- [Your tasks]:
A: Check each statement against the article on deflation risk and answer yes or no, quoting the exact words that decide it: (i) The U.S. CPI pace in October was higher than it had been a year before. (ii) Ireland is at zero inflation. (iii) All ECB governors supported the rate cut.
B: Using the article on deflation risk, answer the following:
(i) Which newspaper published "Confessions of a Quantitative Easer"?
(ii) What was the euro area's Q3 growth figure?
(iii) What unemployment rate is given for Spain?

** Opening Selected excerpt block **

Adding to all the anguished talk about tapering (i.e., easing out of quantitative easing) at the Fed, The Wall Street Journal earlier this month published "Confessions of a Quantitative Easer," written by the former official who managed the Fed's mortgage-backed security purchase program, and is now critical of it.

So while panning QE is in vogue, not least among economic conservatives, John Makin, a resident scholar at the free-enterprise-oriented American Enterprise Institute (AEI), has been beating the drums warning that letting up on monetary stimulus might send the global economy into a dangerous deflationary spiral.

His influential economic outlook last month warned of the extreme danger of going over the "monetary cliff," and his warning grows more urgent in his new December outlook, updated with alarming new consumer price index (CPI) data. October U.S. CPI—which is one measure of inflation—rose at a meager 0.9% rate, down from a 2.2% pace a year ago. The disinflationary trend is even more pronounced in Europe, where the inflation rate was 3% at the end of 2011; 2% at the end of 2012; and has dropped to 0.7% in October.

"If this pace of disinflation (falling inflation) continues, Europe could be living with outright deflation by next spring," Makin warns.

With euro area Q3 growth barely registering a pulse—at 0.1%–there is little to encourage those who might think reflation is on the way. Indeed, Makin warns that deflation has already taken root in Europe's periphery. Bulgaria, Greece and Latvia are experiencing negative inflation; Ireland is at zero inflation; and most European countries are at or below a 1% inflation level.

The AEI scholar faults the European Central Bank's tight monetary policy and fiscal austerity policies imposed on Southern Europe, which he says has exacerbated the area's high unemployment (28% and 27% for Greece and Spain and 12% for the euro area as a whole).

Given the impossibility in a floating-exchange-rate world of effective currency devaluation, Makin says the only alternatives—increased QE, increased ECB security purchases, tax cuts or spending growth—are simply unlikely in the European context:

"Most of Europe is aiming at deficit reduction, spending cuts, and higher taxes, and the ECB has remained largely passive…," he writes, adding that the ECB's rate cut earlier this month was "largely symbolic," given the passivity of European borrowers.

Still, a number of ECB governors opposed the rate cut, fearing—plausibly, Makin argues—the further fueling of a dangerous asset bubble.

And therein lies the central bankers' dilemma: Push QE too far and a bubble ensues which, if allowed to burst, could "precipitate a return to recession and even a financial crisis."

Yet given the disinflationary trends he cites, Makin warns that "a passage over the monetary cliff from disinflation to deflation threatens a self-reinforcing deflationary spiral."

To Makin, that is the more realistic and imminent threat today. For that reason, he condemns "the Fed's tiresome game of taper ping pong" at a time when U.S. GDP growth is heading to a rate below 1%, and argues that the ECB must recognize that price stability means not only avoiding inflation but avoiding deflation.

To that end, Makin pithily recasts 2014 plans for the Fed and ECB as follows:

"Central banks have a plan: stay easy until the economy recovers and watch out for inflation. In short, get ready to tighten. Maybe in view of an alarming global drift toward deflation (a falling price level of goods and services), tepid growth, and stubbornly high unemployment, they should think about a different plan: get ready to ease more."

** Closing Selected excerpt block **
** Opening Dataset extract block **

Ga 8.553 0.35 10.783
Ga 1.042 7.281 10.948
In 2.135 1.691 10.97
Zn 3.494 5.112 11.049
Ga 8.417 3.668 11.094
Zn 0.369 4.373 11.31
O 4.765 8.843 11.258
O 7.182 10.325 11.326
Ga 5.41 2.472 11.376
O 3.69 3.185 11.417
O 6.599 3.911 11.36
Zn 10.789 9.986 11.394
Zn 8.973 6.938 11.741
O 3.453 0.307 11.849
O 9.598 4.942 11.844
O 1.698 5.765 11.934
O 4.931 6.163 11.925
O 1.178 8.774 12.014
O 0.696 2.663 12.144
O 9.735 0.383 12.189
O 9.395 8.617 12.676
Zn 6.49 5.28 12.796
O 8.46 2.655 12.892
H 4.46 4.931 12.986
Zn 4.761 7.888 12.987
Zn 7.765 9.616 13.02
O 5.64 1.63 13.107
Ga 10.171 1.939 13.11
Al 4.111 0.583 13.434
O 8.009 6.223 13.63
Al 1.962 6.099 13.736
Zn 0.025 8.576 13.669
Zn 9.594 5.16 13.799
Zn 4.244 3.45 13.912
O 3.013 7.513 13.865
Ga 7.098 2.408 14.115
O 6.351 8.336 14.121
O 3.214 1.822 14.214
Zn 1.509 2.71 14.17
O 0.294 6.647 14.248
O 0.216 1.2 14.381
O 10.534 3.688 14.43
O 6.237 4.072 14.395
O 2.528 4.548 14.382
O 4.21 10.013 14.364
O 7.201 10.672 14.595
O 1.235 9.6 14.834
Al 2.855 8.897 14.946
Al 7.586 7.313 14.984
Al 5.798 9.775 15.266
Al 0.35 10.972 15.55
O 7.796 1.908 15.773
O 9.144 7.755 15.844
O 9.684 10.4 15.942
Al 8.118 0.201 15.98
O 4.264 5.687 16.036
Al 10.998 6.789 16.038
Al 5.886 4.788 16.077
O 4.566 3.243 16.159
Al 10.746 3.764 16.154
Al 3.026 4.32 16.205
O 6.757 6.405 16.22
O 1.483 3.249 16.312
H 1.544 6.089 16.281
O 5.321 0.15 16.571
O 10.059 5.391 16.586
O 3.156 8.34 16.584
O 6.473 8.93 16.705
O 7.372 4.166 17.028
Al 9.709 8.985 17.004
O 0.872 0.522 17.057
Al 4.822 1.776 17.116
O 0.31 8.227 17.101
O 9.835 2.854 17.288
Al 3.557 6.484 17.494
Al 1.582 1.97 17.574
Al 7.935 2.517 17.551
Al 8.559 5.331 17.599
O 7.74 0.075 17.737
Al 6.436 7.464 17.805
Al 1.91 8.635 17.849

Relaxed structures from a DFT study of As on Si's site at the coherent twin boundary on (111) in SiC (F-43m)

They can include metastable forms and reference structures, such as a clean host or a free molecule. Learned potentials proposed many of the starting structures, and made any amorphous part.

A guest at one site (AsC168Si167, charge +1), relaxed in r2SCAN:
336
Lattice="9.2414 -5.3355 0 0 10.671 0 0 0 35.2273" pbc="T T T"
C 4.622 -2.668 1.878
C 7.702 -2.668 1.878
C 0.001 -0.001 1.878
C 3.082 -0.001 1.878
C 6.162 -0.001 1.878
C 1.541 2.667 1.878
C 4.622 2.667 1.878
C 7.702 2.667 1.878
C 0.001 5.335 1.878
C 3.082 5.335 1.878
C 6.162 5.335 1.878
C 1.541 8.003 1.878
Si 6.162 -3.558 2.5
Si 1.541 -0.89 2.5
Si 4.622 -0.89 2.5
Si 7.702 -0.89 2.5
Si 0.001 1.778 2.5
Si 3.082 1.778 2.5
Si 6.162 1.778 2.5
Si 1.541 4.446 2.5
Si 4.622 4.446 2.5
Si 7.702 4.446 2.5
Si 0.001 7.113 2.5
Si 3.082 7.113 2.5
C 6.162 -3.558 4.393
C 1.541 -0.89 4.393
C 4.622 -0.89 4.393
C 7.702 -0.89 4.393
C 0.001 1.778 4.393
C 3.082 1.778 4.394
C 6.162 1.778 4.393
C 1.541 4.446 4.393
C 4.622 4.446 4.393
C 7.702 4.446 4.393
C 0.001 7.113 4.393
C 3.082 7.113 4.393
Si 7.702 -4.447 5.013
Si 3.082 -1.78 5.013
Si 6.162 -1.779 5.013
Si 1.541 0.888 5.012
Si 4.622 0.888 5.012
Si 7.702 0.889 5.013
Si 0.001 3.556 5.013
Si 3.082 3.557 5.012
Si 6.162 3.556 5.013
Si 1.541 6.224 5.013
Si 4.622 6.224 5.013
Si 0.001 8.892 5.013
C 7.702 -4.447 6.907
C 3.081 -1.78 6.907
C 6.162 -1.78 6.907
C 1.541 0.888 6.908
C 4.622 0.888 6.908
C 7.703 0.889 6.907
C 0.001 3.557 6.907
C 3.081 3.557 6.908
C 6.162 3.557 6.907
C 1.541 6.225 6.907
C 4.622 6.224 6.907
C 0.001 8.891 6.907
Si 4.622 -2.668 7.532
Si 7.702 -2.669 7.532
Si 3.081 -0.002 7.527
Si 6.164 -0.002 7.529
Si 1.54 2.668 7.527
Si 4.623 2.668 7.527
Si 7.702 2.667 7.532
Si 0.001 5.335 7.532
Si 3.081 5.337 7.529
Si 6.162 5.335 7.532
Si 9.24 5.334 7.529
Si 1.541 8.003 7.532
C 4.621 -2.668 9.432
C 7.702 -2.669 9.432
C 3.081 -0.002 9.431
C 6.165 -0.002 9.432
C 1.54 2.668 9.431
C 4.622 2.668 9.431
C 7.702 2.667 9.432
C 0.001 5.335 9.432
C 3.081 5.339 9.432
C 6.161 5.335 9.432
C 9.239 5.333 9.432
C 1.541 8.003 9.432
Si 1.536 0.886 10.023
Si 4.626 0.886 10.023
Si 3.081 3.562 10.023
Si 7.699 -4.446 10.052
Si 6.162 -1.782 10.052
Si 9.238 -1.777 10.052
Si 7.704 0.89 10.052
Si 6.165 3.558 10.052
Si 1.539 6.226 10.052
Si 4.623 6.226 10.052
Si 0 8.89 10.052
Si 3.081 8.888 10.052
C 6.164 -1.78 11.944
C 1.507 0.87 11.931
C 4.654 0.87 11.931
C 7.704 0.887 11.944
C -0.001 3.557 11.946
C 3.081 3.595 11.931
C 6.162 3.557 11.946
C 9.239 3.556 11.944
C 1.541 6.227 11.944
C 4.621 6.227 11.944
C 7.7 6.223 11.944
C 3.081 8.891 11.946
Si 6.161 -3.557 12.578
Si 9.215 -3.547 12.584
Si 4.625 -0.919 12.584
Si 7.699 -0.888 12.579
As 3.081 1.778 12.576
Si 6.188 1.789 12.584
Si 7.704 4.447 12.579
Si 1.517 4.464 12.584
Si 4.644 4.464 12.584
Si 0 7.114 12.578
Si 3.081 7.111 12.579
Si 1.536 9.752 12.584
C 6.161 -3.557 14.462
C 9.24 -3.557 14.463
C 4.621 -0.891 14.463
C 7.7 -0.889 14.463
C 3.081 1.778 14.503
C 6.162 1.779 14.463
C 1.54 4.447 14.463
C 4.622 4.447 14.463
C 7.702 4.447 14.463
C 0 7.114 14.462
C 3.081 7.113 14.463
C 1.54 9.781 14.463
Si 7.697 -2.666 15.1
Si 3.081 -0.027 15.112
Si 6.163 -0.001 15.1
Si 9.237 0.003 15.1
Si 1.517 2.681 15.112
Si 4.644 2.681 15.112
Si 7.706 2.67 15.1
Si 3.08 5.338 15.1
Si 6.165 5.338 15.1
Si 9.239 5.334 15.1
Si 1.54 7.998 15.1
Si 4.621 7.998 15.1
C 4.621 -2.668 16.979
C 7.701 -2.668 16.979
C 0 0 16.979
C 3.08 0.001 16.982
C 6.161 0 16.979
C 1.541 2.668 16.982
C 4.62 2.668 16.982
C 7.701 2.668 16.979
C 0 5.336 16.979
C 3.08 5.335 16.979
C 6.161 5.336 16.979
C 1.54 8.003 16.979
Si 7.701 -4.446 17.615
Si 6.161 -1.779 17.615
Si 9.238 -1.777 17.617
Si 1.538 0.888 17.617
Si 4.623 0.888 17.617
Si 7.701 0.89 17.615
Si 3.08 3.56 17.617
Si 6.164 3.559 17.617
Si 1.54 6.225 17.615
Si 4.621 6.225 17.615
Si 0 8.892 17.615
Si 3.08 8.889 17.617
C 7.701 -4.446 19.494
C 3.08 -1.778 19.495
C 6.161 -1.778 19.494
C 1.54 0.889 19.495
C 4.621 0.889 19.495
C 7.701 0.889 19.494
C 0 3.557 19.495
C 3.08 3.557 19.495
C 6.161 3.557 19.495
C 1.54 6.225 19.494
C 4.621 6.225 19.494
C 0 8.893 19.494
Si 6.161 -3.557 20.128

** Closing Dataset extract block **

- [Answer list]:
A:
(i) No: "rose at a meager 0.9% rate, down from a 2.2% pace a year ago"
(ii) Yes: "Ireland is at zero inflation"
(iii) No: "a number of ECB governors opposed the rate cut"

B:
(i) The Wall Street Journal
(ii) 0.1%
(iii) 27%